# EXERCISE REQUIREMENTS:
Give back each line below verbatim.

═════ DATASET EXCERPT ═════

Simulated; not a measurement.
{"formula": "Sr2GeS4", "space_group": "Ama2", "property": "large polarons", "method": {"name": "r²SCAN+rVV10, by Fröhlich's model and Feynman's solution of it, from the band masses, the Born charges and the vibrations at Γ, with the response to a field in r²SCAN", "program": "dft", "known_error": "In our tests on six simple semiconductors and halides, the electrons' coupling lay within 20% of the value that follows from measurements in five (listed by Devreese, arXiv:cond-mat/0004497) and was half of it in CuCl (whose measured phonon we took from memory), and holes, edges of d or f bands and compounds of Pb, Bi or Po weren't tested."}, "notes": ["Masses are in electron masses, at the polar phonons' energy from each band edge, and α is the Fröhlich coupling. The model leaves out short-range forces, which can trap a carrier whatever its α.", "Here k is in the reciprocal vectors of the cell that is given.", "The remaining notes are on the crystal's structure and ground state.", "The gap in r²SCAN+rVV10 is typically 20 to 30% too narrow, by our tests."], "structure": {"cell": {"a": 9.811, "b": 10.161, "c": 7.133}, "sites": [["Sr", "4a", 0, 0, 0], ["Sr", "4b", 0.25, 0.188, 0.4507], ["Ge", "4b", 0.25, 0.2759, 0.9655], ["S", "4b", 0.25, 0.0816, 0.8195], ["S", "4b", 0.25, 0.4284, 0.7412], ["S", "8c", 0.0642, 0.2823, 0.1432]], "relaxed_in": "r²SCAN+rVV10", "starting_structure": "a calculated one from the Open Quantum Materials Database"}, "values": {"electron_frohlich_coupling": 2.05, "electron_polaron_binding_meV": 58, "electron_polaron_mass_m_e": 0.83, "hole_frohlich_coupling": 3.53, "hole_polaron_binding_meV": 102, "hole_polaron_mass_m_e": 3.9, "mean_longitudinal_polar_phonon_meV": 27}, "ground_state": {"method": "r²SCAN+rVV10", "program": "dft", "energy_above_hull_meV_per_atom": 0, "magnetic_order": "none"}, "notes_on_the_results": {"notes": ["ε∞ is 4.67 and ε₀ is 10.3, and 1/ε∞ − 1/ε₀, as a mean over directions, is 0.117. The longitudinal polar modes that screen most lie between 12 and 51 meV. One mean stands for them only roughly.", "Electrons, at the zone-boundary point k = (0, 1, 0): the conductivity mass is 0.56, and α uses ⟨√m⟩² = 0.57. Summed over the polar modes, α is 2.05, and with a mean phonon of 27 meV the length √(ħ/2mω) is 15.7 Å. The polaron is bound by 57.8 meV, and its mass is 0.83.", "Holes, at the zone-boundary point k = (0, 1, 0): the conductivity mass is 1.6, and α uses ⟨√m⟩² = 1.7. Summed over the polar modes, α is 3.53, and with a mean phonon of 28 meV the length √(ħ/2mω) is 9.0 Å. The polaron is bound by 102 meV, and its mass is 3.9. Another valley at Γ, 0.07 eV further from the gap, is left out."]}, "run_times": {"this_property": ["r²SCAN+rVV10 finite-difference Γ-point phonons with their ground state (14 atoms, 32 k-points): 82 s on 16 vCPUs (Intel Xeon).", "r²SCAN DFPT permittivity and Born charges with their ground state (14 atoms, 32 k-points, further k-points of its own for the field's response): 24 s on 16 vCPUs (Intel Xeon).", "r²SCAN+rVV10 single point with band energies (14 atoms, 32 k-points, bands at 56 k-points): 12 s on 16 vCPUs (Intel Xeon).", "r²SCAN+rVV10 single point with band energies, 3 runs (14 atoms, 32 k-points, bands at 19 k-points): 22 to 25 s each on 4 vCPUs (Intel Xeon), summing to 71 s.", "Together these used 36 vCPU-minutes."]}}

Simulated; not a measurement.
{"formula": "Sc3Ag4Ge4", "space_group": "Immm", "property": "plasma frequency and Fermi velocity", "method": {"name": "r²SCAN", "program": "The DFT code and BoltzTraP2 26.3.1", "known_error": "In our tests on 28 metals, its plasma frequencies missed the measured ones by 13% in the median and were mostly too high, most of all in the magnets Fe and FeSn, at 1.7 and 2.6 times the measured."}, "notes": ["BoltzTraP2 interpolated the bands from 3306 irreducible k-points. The sums over the Fermi surface are at 300 K, without spin–orbit coupling. The plasma frequency is Drude's, unscreened. All electrons are taken to have one mean free path λ, which isn't calculated. Correlations that make electrons heavier are left out."], "structure": {"cell": {"a": 4.158, "b": 7.061, "c": 13.893}, "sites": [["Sc", "2a", 0, 0, 0], ["Sc", "4j", 0.5, 0, 0.3772], ["Ag", "8l", 0, 0.2993, 0.3289], ["Ge", "4h", 0, 0.1815, 0.5], ["Ge", "4i", 0, 0, 0.2163]], "relaxed_in": "r²SCAN", "starting_structure": "a guess, made by putting other elements into another crystal's structure, and relaxing or resizing it with learned potentials"}, "values": {"plasma_frequency_eV": 2.86, "rms_fermi_velocity_1e5_m_per_s": 4.6, "resistivity_times_mean_free_path_1e-16_ohm_m2": 30.9, "lowest_plasma_frequency_eV": 1.99, "highest_plasma_frequency_eV": 3.54, "resistivity_times_mean_free_path_along_best_axis_1e-16_ohm_m2": 22.5, "resistivity_times_mean_free_path_along_worst_axis_1e-16_ohm_m2": 62.4}, "ground_state": {"method": "r²SCAN", "program": "dft", "energy_above_hull_meV_per_atom": 93, "magnetic_order": "none"}, "notes_on_the_results": {"notes": ["The plasma frequency is 3.54 eV along a, 2.83 along b and 1.99 along c, with a root mean square of 2.86. On their own k-mesh, these sums have 0.27 states per eV and atom at the Fermi level.", "The resistivity times λ is 22.5 × 10⁻¹⁶ Ω m² along a, 27.2 along b and 62.4 along c, with a harmonic mean of 30.9."]}, "run_times": {"this_property": ["r²SCAN single point with band energies, 10 runs (11 atoms, 240 k-points): from 10 s (bands at 171 k-points) to 47 s (bands at 1,653 k-points) on 16 vCPUs, summing to 4.5 min.", "BoltzTraP2, band interpolation and Boltzmann transport, 4 runs (11 atoms, 4 bands): from 3 s (77 irreducible k-points) to 8 s (1,173 irreducible k-points) on 4 vCPUs (AMD EPYC), summing to 17 s.", "BoltzTraP2, band interpolation and Boltzmann transport (11 atoms, 4 bands, 3,306 irreducible k-points): 28 s on 32 vCPUs (AMD EPYC).", "Together these used 89 vCPU-minutes."]}}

═════

# ANSWER BELOW:
Simulated; not a measurement.
{"formula": "Sr2GeS4", "space_group": "Ama2", "property": "large polarons", "method": {"name": "r²SCAN+rVV10, by Fröhlich's model and Feynman's solution of it, from the band masses, the Born charges and the vibrations at Γ, with the response to a field in r²SCAN", "program": "dft", "known_error": "In our tests on six simple semiconductors and halides, the electrons' coupling lay within 20% of the value that follows from measurements in five (listed by Devreese, arXiv:cond-mat/0004497) and was half of it in CuCl (whose measured phonon we took from memory), and holes, edges of d or f bands and compounds of Pb, Bi or Po weren't tested."}, "notes": ["Masses are in electron masses, at the polar phonons' energy from each band edge, and α is the Fröhlich coupling. The model leaves out short-range forces, which can trap a carrier whatever its α.", "Here k is in the reciprocal vectors of the cell that is given.", "The remaining notes are on the crystal's structure and ground state.", "The gap in r²SCAN+rVV10 is typically 20 to 30% too narrow, by our tests."], "structure": {"cell": {"a": 9.811, "b": 10.161, "c": 7.133}, "sites": [["Sr", "4a", 0, 0, 0], ["Sr", "4b", 0.25, 0.188, 0.4507], ["Ge", "4b", 0.25, 0.2759, 0.9655], ["S", "4b", 0.25, 0.0816, 0.8195], ["S", "4b", 0.25, 0.4284, 0.7412], ["S", "8c", 0.0642, 0.2823, 0.1432]], "relaxed_in": "r²SCAN+rVV10", "starting_structure": "a calculated one from the Open Quantum Materials Database"}, "values": {"electron_frohlich_coupling": 2.05, "electron_polaron_binding_meV": 58, "electron_polaron_mass_m_e": 0.83, "hole_frohlich_coupling": 3.53, "hole_polaron_binding_meV": 102, "hole_polaron_mass_m_e": 3.9, "mean_longitudinal_polar_phonon_meV": 27}, "ground_state": {"method": "r²SCAN+rVV10", "program": "dft", "energy_above_hull_meV_per_atom": 0, "magnetic_order": "none"}, "notes_on_the_results": {"notes": ["ε∞ is 4.67 and ε₀ is 10.3, and 1/ε∞ − 1/ε₀, as a mean over directions, is 0.117. The longitudinal polar modes that screen most lie between 12 and 51 meV. One mean stands for them only roughly.", "Electrons, at the zone-boundary point k = (0, 1, 0): the conductivity mass is 0.56, and α uses ⟨√m⟩² = 0.57. Summed over the polar modes, α is 2.05, and with a mean phonon of 27 meV the length √(ħ/2mω) is 15.7 Å. The polaron is bound by 57.8 meV, and its mass is 0.83.", "Holes, at the zone-boundary point k = (0, 1, 0): the conductivity mass is 1.6, and α uses ⟨√m⟩² = 1.7. Summed over the polar modes, α is 3.53, and with a mean phonon of 28 meV the length √(ħ/2mω) is 9.0 Å. The polaron is bound by 102 meV, and its mass is 3.9. Another valley at Γ, 0.07 eV further from the gap, is left out."]}, "run_times": {"this_property": ["r²SCAN+rVV10 finite-difference Γ-point phonons with their ground state (14 atoms, 32 k-points): 82 s on 16 vCPUs (Intel Xeon).", "r²SCAN DFPT permittivity and Born charges with their ground state (14 atoms, 32 k-points, further k-points of its own for the field's response): 24 s on 16 vCPUs (Intel Xeon).", "r²SCAN+rVV10 single point with band energies (14 atoms, 32 k-points, bands at 56 k-points): 12 s on 16 vCPUs (Intel Xeon).", "r²SCAN+rVV10 single point with band energies, 3 runs (14 atoms, 32 k-points, bands at 19 k-points): 22 to 25 s each on 4 vCPUs (Intel Xeon), summing to 71 s.", "Together these used 36 vCPU-minutes."]}}

Simulated; not a measurement.
{"formula": "Sc3Ag4Ge4", "space_group": "Immm", "property": "plasma frequency and Fermi velocity", "method": {"name": "r²SCAN", "program": "The DFT code and BoltzTraP2 26.3.1", "known_error": "In our tests on 28 metals, its plasma frequencies missed the measured ones by 13% in the median and were mostly too high, most of all in the magnets Fe and FeSn, at 1.7 and 2.6 times the measured."}, "notes": ["BoltzTraP2 interpolated the bands from 3306 irreducible k-points. The sums over the Fermi surface are at 300 K, without spin–orbit coupling. The plasma frequency is Drude's, unscreened. All electrons are taken to have one mean free path λ, which isn't calculated. Correlations that make electrons heavier are left out."], "structure": {"cell": {"a": 4.158, "b": 7.061, "c": 13.893}, "sites": [["Sc", "2a", 0, 0, 0], ["Sc", "4j", 0.5, 0, 0.3772], ["Ag", "8l", 0, 0.2993, 0.3289], ["Ge", "4h", 0, 0.1815, 0.5], ["Ge", "4i", 0, 0, 0.2163]], "relaxed_in": "r²SCAN", "starting_structure": "a guess, made by putting other elements into another crystal's structure, and relaxing or resizing it with learned potentials"}, "values": {"plasma_frequency_eV": 2.86, "rms_fermi_velocity_1e5_m_per_s": 4.6, "resistivity_times_mean_free_path_1e-16_ohm_m2": 30.9, "lowest_plasma_frequency_eV": 1.99, "highest_plasma_frequency_eV": 3.54, "resistivity_times_mean_free_path_along_best_axis_1e-16_ohm_m2": 22.5, "resistivity_times_mean_free_path_along_worst_axis_1e-16_ohm_m2": 62.4}, "ground_state": {"method": "r²SCAN", "program": "dft", "energy_above_hull_meV_per_atom": 93, "magnetic_order": "none"}, "notes_on_the_results": {"notes": ["The plasma frequency is 3.54 eV along a, 2.83 along b and 1.99 along c, with a root mean square of 2.86. On their own k-mesh, these sums have 0.27 states per eV and atom at the Fermi level.", "The resistivity times λ is 22.5 × 10⁻¹⁶ Ω m² along a, 27.2 along b and 62.4 along c, with a harmonic mean of 30.9."]}, "run_times": {"this_property": ["r²SCAN single point with band energies, 10 runs (11 atoms, 240 k-points): from 10 s (bands at 171 k-points) to 47 s (bands at 1,653 k-points) on 16 vCPUs, summing to 4.5 min.", "BoltzTraP2, band interpolation and Boltzmann transport, 4 runs (11 atoms, 4 bands): from 3 s (77 irreducible k-points) to 8 s (1,173 irreducible k-points) on 4 vCPUs (AMD EPYC), summing to 17 s.", "BoltzTraP2, band interpolation and Boltzmann transport (11 atoms, 4 bands, 3,306 irreducible k-points): 28 s on 32 vCPUs (AMD EPYC).", "Together these used 89 vCPU-minutes."]}}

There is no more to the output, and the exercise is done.